Rho – The Least Used of the Option Greeks
Rho isn’t used very much because interest rates are more stable compared to stocks. The chance that an option price will change dramatically due to the drop or rise of interest rates is pretty slim. As I’ve already hinted, Rho is the measure of an option’s reaction to changes in interest rates. Interest rate changes influence long-term options more than near-term options. More simply put, Rho will tell you how much the option contract’s value is based on a change of 1percentage point of interest rates. For example, if you have Rho of .08 the price of your option could gain or lose $0.09 for a 1%-point change in interest rates. Since interest rates have a far smaller effect on the price of options and take a longer time, Rho usually gets less attention than the other main Greeks. So, it is usually less understood and ignored by the typical option trader. Other factors make Rho less appreciated by options traders like underlying price, time, and volatility on values.

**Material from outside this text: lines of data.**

{"formula": "ScAlRu2", "sg": "Fm-3m, no. 225", "xc": "PET-OMAD-S (machine-learned potential)", "vt (polycrystal) [km/s]": 2.935, "Debye temperature (elastic) [K]": 401.3}
{"formula": "K2AcLaSe4", "sg": "P2/m", "xc": "PBEsol", "vt (polycrystal) [km/s]": 2.004, "Debye temperature (elastic) [K]": 207.8}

hexagonal LaPtBi (space group P63mc)
functional: r²SCAN+rVV10
resistivity × MFP, worst axis: 355 ×10⁻¹⁶ Ω m²

Li (space group Fm-3m)
functional: r2SCAN
real dielectric function ε1(633 nm): -11
imaginary relative permittivity (2nk) at 633 nm: 0.63

monoclinic K3TlBi2Se6 (space group C2/m)
functional: r²SCAN+rVV10
average partial charge on potassium by Bader partitioning: 0.79 e
average partial charge on thallium by Bader partitioning: 0.88 e
average partial charge on bismuth by Bader partitioning: 1.19 e
average partial charge on selenium by Bader partitioning: -0.94 e

CuMoC2O4NH5 (space group P-1)
functional: r2SCAN
electron effective mass at 8° from the c axis: 10 m₀
me* at 18° from b: 24 m₀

{"compound": "CSc2", "space_group": "P-3m1, no. 164", "method": "LAK", "D(E) averaged from about 0.2 eV below to about 0.2 eV above E_F [states/eV per atom]": 0.671, "average Fermi velocity [10⁵ m/s]": 2.310}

As you already know, using the Option Greeks isn’t an exact science. Trying to predict how the premium of an option might change in value as different variables in the market vary makes is tough. But you can gain insight into how option prices behave under different conditions better by understanding the Greeks. Don’t forget, taxes, margins, and commissions will change options strategies, so please keep these in mind when assessing a trade.